What happened afterwards was the Spurs won three more NBA Championships and will go for a fourth this year. The Magic signed Hill and McGrady, but Hill spent the vast majority of his seven-year magic career on the bench in street clothes enduring five ankle surgeries and a near fatal bout with MRSA. The result was the Magic crashing all the way down to the bottom of the NBA once again. But they did get another number one pick in which they drafted a high school phenom from Atlanta, Dwight Howard.
In an eerily Shaq-like stay in Orlando, Howard developed into the dominant center in the game, even becoming the next “Superman” with the same “Kryptonite” as Shaq. That would be his inability to hit free throws. After failing to hit a free throw that would have iced Game Four of the 2009 NBA Finals against the Lakers, Derek Fisher then broke the Magic’s hearts, much the way Kenny Smith did in 1995. Only it was Nick Anderson that could not hit a free throw to ice Game One of the 1995 NBA Finals, not Shaq. History again repeated itself when Howard decided he couldn’t win a championship in Orlando without help.
His first play was to try to lure Chris Paul to Orlando. But Paul wanted Dwight to move to the bayou and play for the New Orleans Hornets with him. The two could not get together on a team to play together with. After David Stern vetoed a trade to the Lakers, Paul was then traded to the Clippers as he threatened to leave the Hornets when his contract was up. The Magic were forced to trade Dwight to the Lakers rather than lose him to free agency.
To top off this whole scenario, as Duncan prepares to go for his fifth championship against the Miami Heat, he is now divorcing his wife, Amy. So this has many in Orlando and elsewhere wondering what if he had signed with Orlando against her wishes in 2000?
Would the Spurs have ended up in the lottery? Would they have possibly drafted Howard? Would Dwight have teamed up with Tony Parker and Manu Ginobli to win multiple rings? It’s doubtful with Parker and Ginobli the Spurs would have gotten bad enough to win the top pick in the draft, so probably not.
Would Duncan and McGrady teamed up even with Hill on the sidelines to win a ring or two? That is a possibility. For a while there T-Mac was right up there in the MVP conversation. How good might he have been with Duncan’s help?
So where would Howard have ended up? Perhaps with the Clippers? The Clippers were sure at the top of the daft an awful lot back then. Might he and Paul be on the same team with the Clippers right now? How good would they be now if that had happened? And how about the Boston Celtics? Doc Rivers was the coach of the Magic and was part of the management team fired (along with GM John Gabriel) for the team’s subsequent downward trend. Rivers wound up as coach of the Celtics where he took them (with the help of his new GM Danny Ainge landing Ray Allen and Kevin Garnett) to two trips to the NBA Finals including one win in 2010.
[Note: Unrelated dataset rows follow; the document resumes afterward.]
Relaxed crystal structures

BiRuF7 (I4/m), relaxed in r2SCAN+rVV10:
{"group": "I4/m", "cell": {"a": 8.225, "c": 7.739}, "sites": [["Bi", "4d", 0, 0.5, 0.25], ["Ru", "4e", 0, 0, 0.2493], ["F", "2a", 0, 0, 0], ["F", "2b", 0, 0, 0.5], ["F", "8h", 0.0571, 0.3584, 0], ["F", "16i", 0.0857, 0.7853, 0.2602]]}

BiRuF7 (P21), relaxed in r2SCAN+rVV10:
{"group": "P2_1", "cell": {"a": 5.955, "b": 5.383, "c": 8.267, "beta": 99.77}, "sites": [["Bi", "2a", 0.1637, 0.25, 0.1839], ["Ru", "2a", 0.6968, 0.7656, 0.2794], ["F", "2a", 0.8607, 0.0837, 0.278], ["F", "2a", 0.4113, 0.9335, 0.2894], ["F", "2a", 0.528, 0.4597, 0.2728], ["F", "2a", 0.9857, 0.5974, 0.2817], ["F", "2a", 0.6266, 0.78, 0.0466], ["F", "2a", 0.76, 0.762, 0.5082], ["F", "2a", -0.0747, 0.414, 0.9732]]}

BiRuF7 (P-1), relaxed in r2SCAN+rVV10:
{"group": "P-1", "cell": {"a": 5.662, "b": 5.534, "c": 8.228, "alpha": 82.44, "beta": 84.87, "gamma": 89.42}, "sites": [["Bi", "2i", 0.8258, 0.8361, 0.1839], ["Ru", "2i", 0.2945, 0.2908, 0.2861], ["F", "2i", 0.4639, 0.5946, 0.2529], ["F", "2i", 0.1175, -0.0201, 0.3155], ["F", "2i", -0.0023, 0.4592, 0.2468], ["F", "2i", 0.5888, 0.1165, 0.3225], ["F", "2i", 0.2337, 0.3168, 0.5091], ["F", "2i", 0.3535, 0.2576, 0.0594], ["F", "2i", 0.8671, 0.1836, 0.0069]]}

BiRuF7 (C2/m), relaxed in r2SCAN+rVV10:
{"group": "C2/m", "cell": {"a": 14.068, "b": 7.498, "c": 4.406, "beta": 92.25}, "sites": [["Bi", "4i", 0.1262, 0, 0.3112], ["Ru", "4i", 0.3447, 0, 0.9991], ["F", "4i", 0.0468, 0, 0.7513], ["F", "4i", 0.2256, 0, 0.7565], ["F", "4i", 0.447, 0, 0.257], ["F", "8j", 0.0994, 0.3008, 0.2381], ["F", "8j", 0.2213, 0.3331, 0.7544]]}

BiRuF7 (P21/c), relaxed in r2SCAN+rVV10:
{"group": "P2_1/c", "cell": {"a": 9.044, "b": 5.386, "c": 12.162, "beta": 117.64}, "sites": [["Bi", "4e", 0.1909, 0.2383, 0.2671], ["Ru", "4e", 0.2679, 0.7544, 0.54], ["F", "4e", 0.266, 0.0693, 0.4586], ["F", "4e", 0.2492, 0.9254, 0.6736], ["F", "4e", 0.2754, 0.4499, 0.6257], ["F", "4e", 0.291, 0.5768, 0.4095], ["F", "4e", 0.0329, 0.7483, 0.4509], ["F", "4e", 0.5012, 0.7783, 0.6306], ["F", "4e", 0.9695, 0.393, 0.2716]]}

BiRuF7 (P1), relaxed in r2SCAN+rVV10:
{"group": "P1", "cell": {"a": 9.824, "b": 7.209, "c": 8.148, "alpha": 33.96, "beta": 67.62, "gamma": 51.18}, "sites": [["Bi", "1a", 0.5, 0.02, 0.74], ["Bi", "1a", 0.4738, -0.1828, 0.4608], ["Ru", "1a", -0.0389, -0.2608, 0.5082], ["Ru", "1a", -0.025, 0.235, 0.5005], ["F", "1a", 0.0909, 0.1777, 0.8918], ["F", "1a", 0.9461, 0.8491, 0.6733], ["F", "1a", 0.2035, 0.6113, 0.4867], ["F", "1a", 0.8354, 0.3117, 0.1141], ["F", "1a", 0.1572, 0.175, 0.3089], ["F", "1a", 0.9839, 0.6373, 0.3311], ["F", "1a", 0.5413, 0.5178, 0.8853], ["F", "1a", 0.7951, 0.3, 0.6881], ["F", "1a", 0.1774, -0.2019, 0.8386], ["F", "1a", 0.7758, 0.6789, 1.1532], ["F", "1a", 0.7152, 0.8744, 0.5325], ["F", "1a", 0.3603, 0.2913, 0.3742], ["F", "1a", 0.4433, 0.3261, 0.8141], ["F", "1a", 0.5236, 0.5179, 0.3602]]}

BiRuF7 (P212121), relaxed in r2SCAN+rVV10:
{"group": "P2_12_12_1", "cell": {"a": 11.813, "b": 5.404, "c": 8.239}, "sites": [["Bi", "4a", 0.0776, 0.2411, 0.4164], ["Ru", "4a", 0.8433, 0.7516, 0.5666], ["F", "4a", 0.9281, 0.0624, 0.5607], ["F", "4a", 0.6984, 0.9201, 0.5852], ["F", "4a", 0.7596, 0.4442, 0.5654], ["F", "4a", 0.9866, 0.5779, 0.5491], ["F", "4a", 0.8228, 0.773, 0.3398], ["F", "4a", 0.8567, 0.7365, 0.7931], ["F", "4a", 0.9629, 0.4035, 0.2355]]}

BiRuF7 (P21/c), relaxed in r2SCAN+rVV10:
{"group": "P2_1/n", "cell": {"a": 5.271, "b": 11.971, "c": 8.018, "beta": 96.75}, "sites": [["Bi", "4e", 0.2071, 0.0857, 0.1573], ["Ru", "4e", 0.7559, 0.8517, 0.3313], ["F", "4e", 0.4522, 0.7644, 0.3682], ["F", "4e", 0.0624, 0.9364, 0.3043], ["F", "4e", 0.5796, -0.0133, 0.3454], ["F", "4e", 0.9264, 0.7186, 0.2919], ["F", "4e", 0.8567, 0.8487, 0.5721], ["F", "4e", 0.6549, 0.8539, 0.0894], ["F", "4e", 0.8201, 0.0645, 1.0327]]}

BiRuF7 (Pnma), relaxed in r2SCAN+rVV10:
{"group": "Pnma", "cell": {"a": 6.475, "b": 10.508, "c": 7.032}, "sites": [["Bi", "4c", 0.0209, 0.25, 0.4505], ["Ru", "4a", 0, 0, 0], ["F", "4c", 0.2597, 0.25, 0.2492], ["F", "8d", 0.0092, 0.0573, 0.2675], ["F", "8d", 0.2015, 0.1195, 0.9341], ["F", "8d", 0.2183, 0.6188, 0.0697]]}

BiRuF7 (P21/c), relaxed in r2SCAN+rVV10:
{"group": "P2_1/c", "cell": {"a": 8.216, "b": 5.373, "c": 12.152, "beta": 101.96}, "sites": [["Bi", "4e", 0.8111, 0.2395, 0.1723], ["Ru", "4e", 0.7288, 0.7528, 0.4059], ["F", "4e", 0.7145, 0.0639, 0.3206], ["F", "4e", 0.7435, 0.9263, 0.5477], ["F", "4e", 0.742, 0.4471, 0.4906], ["F", "4e", 0.7095, 0.5754, 0.2646], ["F", "4e", 0.9631, 0.7747, 0.4293], ["F", "4e", 0.4965, 0.7366, 0.3864], ["F", "4e", 0.0294, 0.3919, 0.29]]}

BiRuF7 (P21/c), relaxed in r2SCAN+rVV10:
{"group": "P2_1/n", "cell": {"a": 14.562, "b": 4.544, "c": 7.105, "beta": 101.94}, "sites": [["Bi", "4e", 0.2536, 0.3683, 0.0001], ["Ru", "2a", 0, 0, 0], ["Ru", "2d", 0, 0, 0.5], ["F", "4e", 0.0068, 0.1883, 0.2518], ["F", "4e", 0.0893, 0.2804, 0.9329], ["F", "4e", 0.0681, 0.6768, 0.4406], ["F", "4e", 0.1248, 0.1542, 0.5914], ["F", "4e", 0.1045, 0.7782, 0.1089], ["F", "4e", 0.2139, 0.2427, 0.3103], ["F", "4e", 0.1991, 0.7041, 0.8006]]}

BiRuF7 (Pnnm), relaxed in r2SCAN+rVV10:
{"group": "Pnnm", "cell": {"a": 4.973, "b": 4.926, "c": 20.287}, "sites": [["Bi", "4e", 0, 0, 0.1919], ["Ru", "4e", 0, 0, 0.4249], ["F", "4g", 0.2829, 0.3487, 0], ["F", "8h", 0.1508, 0.259, 0.272], ["F", "8h", 0.2178, 0.3081, 0.4231], ["F", "8h", 0.2391, 0.8492, 0.3596]]}

BiRuF7 (Pnnm), no spin, relaxed in r2SCAN+rVV10:
{"group": "Pnnm", "cell": {"a": 4.944, "b": 4.914, "c": 20.421}, "sites": [["Bi", "4e", 0, 0, 0.1919], ["Ru", "4e", 0, 0, 0.4247], ["F", "4g", 0.2902, 0.3546, 0], ["F", "8h", 0.1491, 0.2596, 0.2718], ["F", "8h", 0.2177, 0.3116, 0.4218], ["F", "8h", 0.2392, 0.852, 0.3592]]}

BiRuF7 (Pnnm), no spin, relaxed in r2SCAN+rVV10:
{"group": "Pnnm", "cell": {"a": 4.964, "b": 4.986, "c": 18.809}, "sites": [["Bi", "4e", 0, 0, 0.1865], ["Ru", "4e", 0, 0, 0.4369], ["F", "4g", 0.2344, 0.326, 0], ["F", "8h", 0.1537, 0.2611, 0.2714], ["F", "8h", 0.2228, 0.313, 0.4273], ["F", "8h", 0.2281, 0.8574, 0.3661]]}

Just to bring this whole thing full circle, while the Spurs are back in the Finals and the Magic is back at the top of the draft with the number two pick, Hill retired this week as a member of the Clippers, and McGrady is now on the bench of the Spurs where he might end up with a championship ring before he calls it quits. Duncan will retire a Spur, but without the woman who made that happen.